© Irene Taddei

The tariff war

Shipping in the grips of the US-China trade war

by Nedo Zacchelli

This year, the tariff war could negatively affect, indeed really hurt, the US shipping economy. The traffic forecasts reported a few days ago by Los Angeles Port Authority say this: the failure of the negotiations between China and the USA would have a significant impact on the main west coast port, which, in 2019, could risk losing up to 20% of its market volumes. i.e. 2 million TEUs out of the nearly 10 million handled in 2018 by the North American seaport.This is the treasure that would be squandered if the two contenders, Donald Trump and Xi Jinping, do not manage to reach a definitive truce by March 1, the deadline beyond which on the 200 billion dollars’ worth of imports from China, the extra 10% taxes already in force would be raised to 25%.

Despite the fact that the American president has declared, on more than one occasion, that he does not want the deadlines to be the be–and-end-all, considering possible further extensions of the time limits in the event that the negotiations in progress showed some glimmer of hope. In common terms, ‘worried’, is the adjective that is most fitting for those who try to understand the moods of operators in the US who stagger their way forward, in the midst of announcements of progress and fears of stalemate.

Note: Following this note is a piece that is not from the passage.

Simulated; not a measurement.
{"formula": "CsBF4", "space_group": "Pnma", "property": "point defect", "of": {"defect": "O on F's site", "site": ["F", "4c", 0.1237, 0.25, 0.556]}, "method": {"name": "HSE06 supercell at one k-point, with the atoms held where r²SCAN left them after a search in PBEsol, and corrected for its size", "program": "VASP 6.6.1, with our DFT code for the band gap and the permittivities, and pydefect 0.10.1 for the correction"}, "notes": ["The remaining notes are on the crystal's structure and ground state.", "The gap of a halide in r²SCAN is typically 25 to 35% too narrow, by our tests."], "caution": "Some of these results are doubtful; see the notes after them.", "values": {"stable_charges": null, "transition_levels": null}, "structure": {"cell": {"a": 9.73, "b": 5.702, "c": 7.653}, "sites": [["Cs", "4c", 0.1967, 0.25, 0.1559], ["B", "4c", 0.0406, 0.25, 0.7047], ["F", "4c", 0.1237, 0.25, 0.556], ["F", "4c", 0.4013, 0.25, 0.8405], ["F", "8d", 0.0693, 0.0494, 0.806]], "relaxed_in": "r²SCAN", "starting_structure": "a measured one from the Crystallography Open Database"}, "ground_state": {"method": "r²SCAN", "program": "our DFT code", "energy_above_hull_meV_per_atom": 0, "magnetic_order": "none"}, "notes_on_the_results": {"notes": ["Charges from +3 to −1 were calculated, in a supercell of 48 atoms whose images lie 9.5 Å apart. There, at one mean-value k-point, away from Γ, VASP relaxed 22 defect structures with PBEsol, and then, with r²SCAN, the best at each charge that the defect held. A relaxation stops, often at its first step in the second functional, once it is predicted to gain under 4 meV more in the first or 8 meV in the second, and that gain is counted. One that runs out of steps may have up to 50 meV left. The size correction (after Kumagai and Oba) uses a static permittivity of 4.2 to 5.4 by axis. Of three sites it is on the one that is lowest at a charge of −1, by 0.01 and 0.03 eV in PBEsol. Its other charges were started only there, and on another site its levels may differ.", "VASP then ran HSE06 on five of the defect's structures and on the perfect cell, with the atoms held. Those are the states that were stable in r²SCAN or might become so, and the hybrid hasn't tested any other charge. The valence-band top is the perfect cell's highest level, moved by r²SCAN's step from its k-point to the true top, and the gap of 10.0 eV is HSE06's by our DFT code.", "Its levels in HSE06 aren't settled, since not every run finished soundly.", "Counting from the valence-band top, the study from r²SCAN's energies, in the same gap, has (+2/+1) at 0.60 eV; (+1/0) at 1.83 eV; (0/−1) at 5.26 eV.", "These further numbers aren't settled. By HSE06's own states, at +2, +1, 0 and −1, (+2/+1) lies 0.59 eV above the valence-band top, (+1/0) lies 1.72 eV above the valence-band top and (0/−1) lies 4.72 eV below the conduction-band bottom.", "The remaining notes are on the crystal's structure and ground state.", "Learned potentials relaxed some other structures of this formula and put them higher, and DFT didn't calculate them, so one may still be lower."], "on_the_method": {"known_error": "Only two deep acceptors' levels were checked, which were 0.06 and 0.13 eV deeper than measured."}}, "run_times": {"this_property": ["Our DFT code, r²SCAN single point (24 atoms, 24 k-points): 24 s on 4 vCPUs (Intel Xeon).", "Our DFT code, HSE06 single point (24 atoms, 18 k-points): 45 s on 16 vCPUs (AMD EPYC).", "Our DFT code, r²SCAN single point with band energies (24 atoms, 54 k-points, bands at 4 k-points): 34 s on 4 vCPUs (Intel Xeon).", "Our DFT code, r²SCAN DFPT Γ-point phonons, permittivity and Born charges with their ground state (24 atoms, 24 k-points, further k-points of its own for the field's response): 32 s on 16 vCPUs (AMD EPYC).", "pydefect, finite-size charge corrections, 27 runs: 1 to 4 s each on 4 vCPUs, summing to 58 s.", "Its runs, timed or not, include those on the perfect crystal, and the semilocal search for the defect's structures."]}}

In addition, that ‘20% less traffic’, launched more as a warning, an alarm signal, than an incontrovertible fact, risks becoming the epitaph on the grave of the free market.

The algorithm of protectionism, however, has an infinite range of modulations. These days U.S. ports are, in fact, suffering from the problem diametrically opposed to the one Los Angeles Port Authority alluded to: they are mostly congested because of the surge in traffic volumes that has been recorded since the charade on the extra-days began. Throughout 2018, shippers have in fact sent shipments of huge amounts of goods in advance to avoid any (but increasingly likely) new increases in tariffs. For months, containers have accumulated, one on top of the other, in specialized terminals, with devastating effects on the operational efficiency of almost all American ports.

It is no coincidence that in 2018, U.S. ports handled a record volume of 21.8 million TEUs, an increase of 6.2% over the previous record of 20.5 million TEUs in 2017. It is one of the most curious aspects of the current tariff war between the two countries: for the moment, protectionism has increased the turnover in the shipping sector, helping to reduce the oversupply situation and to promote a better balance between supply and demand along the transpacific routes.

Shippers are likely to continue shipping high volumes throughout the first quarter of 2019, at least until 1st March this year. But what happens next? Can we expect a shipping gap for the whole of 2019 and a collapse in trade? Hard to answer today.

Drewry expects global demand for containerised transport to grow by 4% this year, slightly down on last year. Moreover, these estimates could well take an even further downward trend.

What the American maritime cluster and potential investors fear most is not terminal congestion, but the uncertainty that has arisen due to the so-called ‘trade war’ between Washington and Beijing. At global level, analysts predict that during the year ports will have to prepare to absorb an additional container capacity of 25 million TEUs, investing a total of 7.5 billion dollars and handling a total of 800 million TEUs. The question arises as to how all these containers will be distributed along the various routes and whether the possible transpacific traffic crisis caused by failed negotiations will not end up benefiting the European markets and the commercial exchanges on transatlantic trade

What is certain is that the U.S. ports are likely to be damaged by too many current uncertainties: the market is extremely receptive, hypersensitive; records in real time any geo-political changes and quickly responds to impetus, continuously redesigning trade flows. The expected increase in freight rates for 2019 and the continuation of the Sino-American trade war weighs heavily on today’s forecasts and risks seriously affecting the future.